• **EXERCISE OBJECTIVE**
According to the text on financial firms setting up subsidiaries on the Continent, in which city does Lloyds of London plan to establish a subsidiary business?

• **DOCUMENT SECTION**

Financial giants are expected to follow in the footsteps of Lloyds of London by setting up subsidiaries across the Continent, but analysts have cast doubt over whether this will serve as a huge blow to the British economy.

Last week, insurance giant Lloyds of London revealed its plan to set up a subsidiary business in Brussels, which is the first major British player to confirm a move outside of the UK in direct response to Brexit.

In a statement, the group’s chief executive Inga Beale pointed to the Belgium capital's robust regulatory framework and central European location.

“It is important that we are able to provide the market and customers with an effective solution that means business can carry on without interruption when the UK leaves the EU,” he said.

The announcement came just 24 hours after UK prime minister Theresa May triggered Article 50, which has set the ball rolling for Brexit negotiations to begin.

I think there will be a steady drip of operations moving, but a wholesale shift seems unlikely at this stage. Chris Beauchamp

Chris Beauchamp, senior market analyst at IG, said he expects a drift of subsidiaries to the Continent, which he described as a “common sense move”.

He said businesses need to “cover their bases” in case something happens over the next two years which prompts a so-called Hard Brexit or a “jarring turn of events”.

However, Mr Beauchamp said it was important to point out that these firms are not leaving London completely, adding: “A wholesale change to the landscape is not in anyone’s interest at this point.

“Companies simply have to react to what’s on the ground and what they are expecting, and this is the first sign of that.”

The IG analyst admitted London will have to adjust to a different world, but expects there only to be a move of small-scale operations, meaning the knock on the British economy might not be as bad as people feared.

“A lot of the heavy-weight stuff will remain in the City of London,” he said. “I think there will be a steady drip of operations moving, but a wholesale shift to Paris or Dublin or wherever seems unlikely at this stage.”

In November, the head of AIG’s European arm Anthony Baldwin admitted the insurer was debating moving its European headquarters back to Paris, less than five years after relocating to London.

• **SUPPLIED INFORMATION**

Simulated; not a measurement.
{"reaction": "SnCl2(OH)2 → SnCl2(OH) + OH", "what": "Loss of OH from dichlorodihydroxotin as a radical, in the gas", "ligands": {"OH": "hydroxo"}, "about": "Each species is calculated as one uncharged molecule in vacuum, in its lowest form found, whatever its form in a real solid, liquid or vapour. Molecules are chosen to fill series, and some have never been made.", "series": ["Loss of OH from MCl2(OH)2 as a radical, in the gas", "Loss of X from SnCl2X2 as a radical, in the gas", "Loss of OH from Sn(OH)2Z2 as a radical, in the gas", "Loss of OH from Sn(OH)ₙCl₄₋ₙ as a radical, in the gas"], "method": {"program": "The DFT code, in Gaussian basis sets, with all electrons and scalar relativity (X2C).", "structures": "Shapes, conformers and spins were searched with the learned potential OrbMol-v2. The lowest few of each spin were then relaxed in PBE0-D3(BJ), which also gave the harmonic vibrations. That used x2c-TZVPPall on C and H, and the energies' basis on other atoms.", "energies": "Single points on those structures, each with a search for lower electronic states, in x2c-TZVPPall (quadruple zeta from K on) with added diffuse functions, and with no counterpoise correction. Open shells are unrestricted, and so is a singlet where that lowers it. Each species has the spin that is lowest in ωB97M-V, which is the main method. ωB97M(2) is a double hybrid.", "CCSD(T)": "On restricted Hartree–Fock orbitals, in x2c-TZVPPall, plus MP2's change on going to x2c-QZVPPall with added diffuse functions. Hf to Hg instead have cc-pwCVTZ-PP and cc-pwCVQZ-PP, with core potentials. The valence is correlated, with any shells just under it, and the rest is frozen. It isn't extrapolated to a complete basis.", "thermal_terms": "An ideal gas at 1 bar, of rigid rotors with PBE0-D3(BJ)'s unscaled harmonic vibrations. The entropy of modes under about 100 cm⁻¹ is damped by Grimme's formula. Only one conformer counts, so entropies and free energies of floppy molecules are rough. All the methods share these terms, and the spin–orbit shift.", "charges_and_bond_orders": "Intrinsic charges and spin populations come from the DFT code's own form of intrinsic atomic orbitals, and bond orders are Wiberg–Mayer indices in similar orbitals.", "spin_orbit_coupling": "Its shift is that of self-consistent two-component PBE0, in a triple-zeta basis with spin–orbit core potentials on heavy atoms. A light degenerate radical has its first-order lowering instead, and a free F, Cl or Br atom has its hydride's shift plus that lowering (an atom's from the DFT code's built-in PBE atom)."}, "check_against_measurements": "This reaction counts as unchecked, as the check had too few cases like it. On 36 measured main-group bond enthalpies (nearly all to H, halogens or alkyls, and none of them to Ga or In), ωB97M-V is off by a mean of 10 kJ/mol (3.1%), and passes the marks that were set beforehand.", "check_of_the_search": "Of 139 random reactions that were searched again, with 2.5 times the effort and other random starts, 0 of 263 species and 2 of 32 saddles came out over 4 kJ/mol lower. The largest fall in a barrier was 41 kJ/mol (13%). The reaction enthalpies moved by a mean of 0.1 kJ/mol (0.04%). That leaves out 1 whose repeat hadn't ended.", "products_less_reactants": {"enthalpy_at_298_K_kJ_per_mol": {"ωB97M-V": 357.7, "PBE0-D3(BJ)": 343.7, "r²SCAN-D4": 342.2, "ωB97M(2)": 367.3, "CCSD(T)": 364.8}, "agreement": "The 5 values agree on its sign. They span 25 kJ/mol, or 7% of ωB97M-V's.", "its_parts_kJ_per_mol": {"ωB97M-V electronic energy": 368.5, "spin–orbit shift": -1.1, "PBE0-D3(BJ) zero-point energy": -13.5, "heating to 298 K": 3.7}, "PBE0-D3(BJ)_entropy_at_298_K_J_per_mol_K": 156, "ωB97M-V_Gibbs_energy_at_1_bar_kJ_per_mol": {"298 K": 311, "500 K": 279, "700 K": 247}, "D3(BJ)_dispersion's_part_of_PBE0's_value_kJ_per_mol": 4.0}, "the_broken_bond_in_PBE0-D3(BJ)": {"ligand": "OH", "distances_Å": {"Sn–O": 1.933}, "bond_order": 0.77, "relaxed_force_constant_N_per_m": 359, "ligand's_intrinsic_charge_e": -0.44, "ligand's_Bader_charge_e": -0.59, "electronic_energy_to_part_the_unrelaxed_fragments_kJ_per_mol": 361, "their_relaxation_afterwards_kJ_per_mol": {"the rest": -8, "the ligand": 0}}, "ceilings_on_the_rate": {"method": "A rough ceiling, as no path was searched: the equilibrium constant, times the rate at which the two products would rejoin if every collision of hard spheres 5 Å across did so, and at most kT/h. A barrier to rejoining, a change of spin or the need to line up makes the real rate lower, perhaps by powers of ten. It's the forward rate alone, in the high-pressure limit, so a small molecule at a reactor's pressure can be far slower, and a surface far faster. The rates aren't checked against measurements, and an error of 10 kJ/mol changes one 8-fold at 300 °C. The methods share their entropies, whose error can be tenfold too, and isn't in the spread.", "200 °C": {"log10_of_the_rate_per_s": {"ωB97M-V": -21.3, "PBE0-D3(BJ)": -19.7, "r²SCAN-D4": -19.6, "ωB97M(2)": -22.4, "CCSD(T)": -22.1}, "spread_across_methods_in_powers_of_ten": 2.8, "in_ωB97M-V": {"set_by": "the products' parting", "ΔH_kJ_per_mol": 357, "log10_of_the_prefactor_of_exp(−ΔH/RT)_per_s": 18.1}}, "300 °C": {"log10_of_the_rate_per_s": {"ωB97M-V": -14.4, "PBE0-D3(BJ)": -13.1, "r²SCAN-D4": -13.0, "ωB97M(2)": -15.3, "CCSD(T)": -15.1}, "spread_across_methods_in_powers_of_ten": 2.3, "in_ωB97M-V": {"set_by": "the products' parting", "ΔH_kJ_per_mol": 357, "log10_of_the_prefactor_of_exp(−ΔH/RT)_per_s": 18.1}}, "400 °C": {"log10_of_the_rate_per_s": {"ωB97M-V": -9.6, "PBE0-D3(BJ)": -8.5, "r²SCAN-D4": -8.4, "ωB97M(2)": -10.4, "CCSD(T)": -10.2}, "spread_across_methods_in_powers_of_ten": 1.9, "in_ωB97M-V": {"set_by": "the products' parting", "ΔH_kJ_per_mol": 356, "log10_of_the_prefactor_of_exp(−ΔH/RT)_per_s": 18.0}}}, "species": [{"species": "SnCl2(OH)2", "name": "dichlorodihydroxotin", "formula": "H2Cl2O2Sn", "spin": "singlet", "starts_relaxed": {"by the learned potential": 32, "by DFT, until clearly higher": 5}, "in_PBE0-D3(BJ)": {"bonds_to_the_centre": [{"ligand": "Cl", "count": 2, "distances_Å": {"Sn–Cl": 2.306}, "bond_order": 0.82, "relaxed_force_constant_N_per_m": 233, "ligand's_intrinsic_charge_e": -0.37}, {"ligand": "OH", "count": 2, "distances_Å": {"Sn–O": 1.932}, "bond_order": 0.78, "relaxed_force_constant_N_per_m": 365, "ligand's_intrinsic_charge_e": -0.44}], "angles_degrees": {"Cl–Sn–Cl": [109], "Cl–Sn–O": [109, 112], "O–Sn–O": [106]}, "centre's_charge_e": {"intrinsic": 1.61, "Bader": 2.28}, "dipole_moment_D": 0.63, "highest_filled_level_eV": -9.53, "orbital_gap_eV": 7.03, "zero_point_energy_kJ_per_mol": 75.4, "entropy_at_298_K_J_per_mol_K": 390, "strongest_harmonic_infrared_bands_[cm⁻¹,km/mol]": [[134, 74], [393, 87], [668, 95], [897, 102], [3893, 191]], "atoms_Å": "Sn 0.000 0.000 0.000; Cl -0.641 2.049 0.841; Cl 2.211 -0.367 0.526; O -1.147 -1.366 0.742; H -1.689 -1.037 1.464; O -0.216 -0.093 -1.919; H 0.553 0.220 -2.399"}}, {"species": "SnCl2(OH)", "name": "dichloro(hydroxo)tin", "formula": "HCl2OSn", "spin": "doublet", "⟨S²⟩_in_ωB97M-V": 0.755, "starts_relaxed": {"by the learned potential": 24, "by DFT, until clearly higher": 3}, "in_PBE0-D3(BJ)": {"bonds_to_the_centre": [{"ligand": "Cl", "count": 1, "distances_Å": {"Sn–Cl": 2.331}, "bond_order": 0.9, "relaxed_force_constant_N_per_m": 204, "ligand's_intrinsic_charge_e": -0.34}, {"ligand": "Cl", "count": 1, "distances_Å": {"Sn–Cl": 2.347}, "bond_order": 0.86, "relaxed_force_constant_N_per_m": 196, "ligand's_intrinsic_charge_e": -0.36}, {"ligand": "OH", "count": 1, "distances_Å": {"Sn–O": 1.963}, "bond_order": 0.82, "relaxed_force_constant_N_per_m": 306, "ligand's_intrinsic_charge_e": -0.43}], "angles_degrees": {"Cl–Sn–Cl": [110], "Cl–Sn–O": [104, 107]}, "centre's_charge_e": {"intrinsic": 1.13, "Bader": 1.66}, "centre's_intrinsic_spin_population": 0.58, "dipole_moment_D": 2.43, "highest_filled_level_eV": -7.48, "orbital_gap_eV": 2.75, "zero_point_energy_kJ_per_mol": 39.5, "entropy_at_298_K_J_per_mol_K": 363, "strongest_harmonic_infrared_bands_[cm⁻¹,km/mol]": [[222, 75], [364, 75], [604, 74], [838, 70], [3872, 101]], "atoms_Å": "Sn 0.000 0.000 0.000; Cl 1.141 -1.931 0.634; Cl 1.398 1.866 0.268; O -1.434 0.174 1.329; H -1.717 1.085 1.450"}}, {"species": "OH", "name": "hydroxyl radical", "formula": "HO", "smiles": "[OH]", "spin": "doublet", "⟨S²⟩_in_ωB97M-V": 0.753}], "run_times": ["search over shapes, conformers and spins, with the learned potential OrbMol-v2, 3 runs (2 to 7 atoms): 14 to 41 s each on 4 vCPUs (AMD EPYC, Intel Xeon).", "PBE0-D3(BJ) relaxations and vibrations, in the DFT code, 3 runs (2 to 7 atoms): 5 to 425 s each on 4 vCPUs (AMD EPYC).", "single points in four functionals, with PBE0's charges and bond orders, in the DFT code, 3 runs (2 to 7 atoms): 8 to 90 s each on 4 vCPUs (AMD EPYC).", "PBE0 single points without and with spin–orbit coupling, in the DFT code, 3 runs (2 to 7 atoms): 4 to 28 s each on 4 vCPUs (AMD EPYC).", "CCSD(T) in a triple-zeta basis, and MP2 in a quadruple-zeta one, in the DFT code, 2 runs (5 to 7 atoms): 62 to 95 s each on 8 vCPUs (AMD EPYC).", "CCSD(T) in a triple-zeta basis, and MP2 in a quadruple-zeta one, in the DFT code (2 atoms): 3 s on 4 vCPUs (AMD EPYC).", "PBE0-D3(BJ) single points of the two unrelaxed fragments, in the DFT code (5 atoms): 9 s on 4 vCPUs (AMD EPYC)."]}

• **ANSWER TO THIS EXERCISE**
Brussels